> _Exercise directions_: In the news excerpt about the swastika banner, on what date did International Swastika Rehabilitation Day fall this year?

> _Excerpted passage_:
────────────────────────────────────────

The group has flown the banner — depicting a swastika within a Star of David — over beaches in Nassau County and Queens in previous years on International Swastika Rehabilitation Day, which fell on June 25 this year, provoking horror and astonishment among beachgoers, Kaminsky said.

He stood with Nassau County Legislator Denise Ford, Long Beach City Manager Jack Schnirman, City Councilwoman Anissa Moore and local rabbis, each of whom expressed outrage at previous aerial displays of the banner and the possibility that it might happen again.

Though the swastika was once a symbol of German nationalism, it was later used by the Nazi Party, led by Adolf Hitler. Rabbi Jay Rosenbaum, of the Temple Israel of Lawrence, said the symbol represents “the architects of modern terrorism.”

“When I see the swastika, I see 1.5 million Jewish children that were murdered by the Nazis 70 years ago,” said Rosenbaum. “… I see the need for people to come to understand that while we are individuals of different faiths, we share the same fate, and as Americans, our fate and our future must be one of love, embracing one another and finding strength in our common heritage. That’s what Long Island is, that’s what America is, that’s who we are.”

But according to Thomas Kaenzig, a Raelian guide and president of the ProSwastika Alliance, the swastika is a religious symbol cherished by Hindus, Buddhists and Jains. Kaenzig also asked whether Kaminsky would support banning the Christian cross, citing the crimes committed under the symbol by the Ku Klux Klan.

“While our sympathies, of course, go out to those who suffered under the horrors of the Nazi regime, we should not forget that the Nazis abused a symbol that had existed for thousands of years and only had positive connotations throughout the world, meaning good luck and well-being, among other things,” Kaenzig wrote in a letter to the Herald earlier this month. “By still associating the swastika with the Nazi regime, one only gives credit to them for it, probably the last thing the descendants of those who were murdered by the Nazis would want.”

The banner did not fly over the New York and New Jersey area last Saturday, Kaenzig told the Herald, after the Federal Aviation Administration “put pressure” on the plane operator to refrain from doing so.

Currently, it is a crime in New York state to paint, etch or draw a swastika on real property, but its appearance on a banner flown by a plane falls within a gap in the law, Kaminsky said. The former state assemblyman introduced legislation last year that would ban public displays of swastikas on billboards, in aerial displays or by similar methods that result in “uninvited public viewing.” He has proposed the same measure in Albany, which would make such a display a felony.

“The swastika has no place in our society today,” Kaminsky said. “There is nobody who is going to actually believe that a swastika could be rehabilitated, whatever that means. It stands for one thing: hatred, anti-Semitism and the darkest period in human history, and the fact that someone would throw that in the public’s face is absolutely disgusting.”

────────────────────────────────────────

> _Data segment_:
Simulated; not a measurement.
{"formula": "Y7ScO12", "space_group": "C2/c", "property": "elastic stiffness", "method": {"name": "r²SCAN, from the stresses under strains of about 1% with the atoms relaxed, at 0 K", "program": "dft", "known_error": "In our tests of r²SCAN on semiconductors and insulators without moments, the bulk modulus was typically 6% from the measured one (167 crystals), and the shear modulus 4%, mostly too high (57)."}, "notes": ["The constants are the independent ones, in Voigt's notation, with x along a and y in the plane of a and b.", "The first three moduli are a polycrystal's, as Hill's means of Reuss's and Voigt's bounds, and they give the sound speeds and the Debye temperature. The hydrostatic bulk modulus is a single crystal's, in the limit of zero pressure. The minimum conductivity is Cahill's estimate of what vibrations alone would carry in the same solid fully disordered, at high temperature, and isn't the crystal's.", "An elastically stable crystal can still have unstable vibrations.", "The remaining notes are on the crystal's structure and ground state.", "The gap in r²SCAN is typically 20 to 30% too narrow, by our tests."], "values": {"bulk_modulus_GPa": 151, "shear_modulus_GPa": 67.3, "young_modulus_GPa": 176, "poisson_ratio": 0.31, "elastically_stable": true, "elastic_constants_GPa": {"C11": 248, "C12": 113, "C13": 95.1, "C22": 227, "C23": 112, "C33": 242, "C44": 77.5, "C55": 57.2, "C66": 73.0, "C15": -0.8, "C25": 0.0, "C35": 1.2, "C46": 0.3}, "density_g_per_cm3": 4.91, "hydrostatic_bulk_modulus_GPa": 151, "bulk_modulus_bounds_GPa": [151, 151], "shear_modulus_bounds_GPa": [66.7, 67.9], "universal_anisotropy_index": 0.09, "bulk_over_shear_modulus": 2.24, "young_moduli_along_x_y_z_GPa": [183, 152, 178], "linear_compressibilities_along_x_y_z_per_TPa": [2.15, 2.22, 2.26], "longitudinal_sound_speed_km_per_s": 7.0, "transverse_sound_speed_km_per_s": 3.7, "mean_sound_speed_km_per_s": 4.14, "debye_temperature_K": 505, "minimum_lattice_thermal_conductivity_W_per_m_K": 1.3}, "structure": {"cell": {"a": 14.833, "b": 10.518, "c": 10.51, "beta": 134.84}, "sites": [["Y", "4a", 0, 0, 0], ["Y", "4e", 0, 0.2203, 0.25], ["Y", "4e", 0, 0.7117, 0.25], ["Y", "8f", 0.216, 0.2514, 0.7176], ["Y", "8f", 0.2461, 0.4981, 0.5302], ["Sc", "4b", 0, 0.5, 0], ["O", "8f", 0.0903, 0.3738, 0.4571], ["O", "8f", 0.1003, 0.1314, 0.7436], ["O", "8f", 0.1262, 0.364, 0.0338], ["O", "8f", 0.1314, 0.1403, 0.2296], ["O", "8f", 0.1356, 0.41, 0.7628], ["O", "8f", 0.1408, 0.1008, 0.5104]], "relaxed_in": "r²SCAN", "starting_structure": "an ordered model of a disordered alloy, made by putting other elements into a structure from the Materials Project or the Crystallography Open Database and relaxing it with the learned potential PET-OMat"}, "ground_state": {"method": "r²SCAN", "program": "dft", "energy_above_hull_meV_per_atom": 14, "magnetic_order": "none"}, "run_times": {"this_property": ["r²SCAN relaxation in a fixed cell for the elastic constants, 5 runs (40 atoms, 32 k-points): from 28 s to 43 s (both of those: 4 steps) on 16 vCPUs, summing to 3.0 min.", "r²SCAN relaxation in a fixed cell for the elastic constants, 3 runs (40 atoms, 32 k-points, 4 steps): 4 to 5 s each on one H100 GPU, summing to 12 s.", "r²SCAN relaxation in a fixed cell for the elastic constants (40 atoms, 32 k-points, 4 steps): 74 s on 4 vCPUs (Intel Xeon 6975P-C).", "Together these used 53 vCPU-minutes and 12 s of an H100."]}}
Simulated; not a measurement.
{"formula": "RbCu2MoBr8", "space_group": "P-1", "property": "Bader charges", "method": {"name": "r²SCAN+U+rVV10 (U = 2.7 eV on Mo), with Bader's analysis of the density", "program": "our DFT code", "known_error": "In our tests on over 100 crystals, our DFT code's and VASP's mean charges of an element differed by 0.01 e in the median, and by about 0.3 e at most, in perchlorates, where our DFT code's match a calculation with all the electrons."}, "notes": ["Sites are numbered by element in the order of the structure's list, and are given only where an element's atoms differ by 0.05 e or more.", "A Bader charge is not an oxidation state: in a salt it's usually smaller, and in an alloy it also counts how the atoms share the space.", "Our own script averages the atoms' charges, and gives any maximum of the density on a bond between two like atoms of a non-metal or metalloid to those atoms.", "The remaining notes are on the crystal's structure and ground state.", "r²SCAN binds monovalent Cu in halides too weakly against divalent Cu and the metal, by 0.3 to 0.5 eV for each Cu atom in our tests against measurement. So it makes the real CuCl, CuBr and CuI unstable, and halides with less Cu too stable.", "r²SCAN+U+rVV10 can choose the wrong magnetic order, or give one to a crystal that really has none."], "caution": "The crystal's structure or ground state is in some doubt; see the notes after the results.", "structure": {"cell": {"a": 6.313, "b": 6.797, "c": 8.932, "alpha": 107.2, "beta": 100.41, "gamma": 86.08}, "sites": [["Rb", "1a", 0, 0, 0], ["Cu", "2i", 0.5636, 0.5044, 0.2063], ["Mo", "1g", 0, 0.5, 0.5], ["Br", "2i", 0.1383, 0.5101, 0.2408], ["Br", "2i", 0.2847, 0.7678, 0.6787], ["Br", "2i", 0.2952, 0.2288, 0.5519], ["Br", "2i", 0.5082, 0.7538, 0.0548]], "relaxed_in": "r²SCAN+U+rVV10 (U = 2.7 eV on Mo)", "starting_structure": "a calculated one from the Alexandria database"}, "values": {"mean_charges_e": {"Rb": 0.88, "Cu": 0.83, "Mo": 1.53, "Br": -0.51}, "charges_of_unlike_sites_e": {"Br1": -0.62, "Br2": -0.49, "Br3": -0.47, "Br4": -0.46}, "mean_basin_volumes_Å3": {"Rb": 30.3, "Cu": 12.6, "Mo": 15.2, "Br": 35.0}}, "ground_state": {"method": "r²SCAN+U+rVV10", "program": "our DFT code", "energy_above_hull_meV_per_atom": 45, "magnetic_order": "antiferromagnetic"}, "notes_on_the_results": {"notes": ["The basins leave out 3% of the cell, where the density is under 0.001 electrons per bohr³.", "The remaining notes are on the crystal's structure and ground state.", "The crystal's relaxation moved far from the starting structure.", "The gap in r²SCAN+U+rVV10 may be too narrow, but a U on Mo or W can also open a gap in a crystal that is really a metal."]}, "run_times": {"this_property": ["Our DFT code, r²SCAN+U+rVV10 single point with Bader charges (24 atoms, 72 k-points, spin-polarised): 2.2 min on 16 vCPUs (Intel Xeon)."]}}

────────────────────────────────────────

> _Response to this task_: June 25.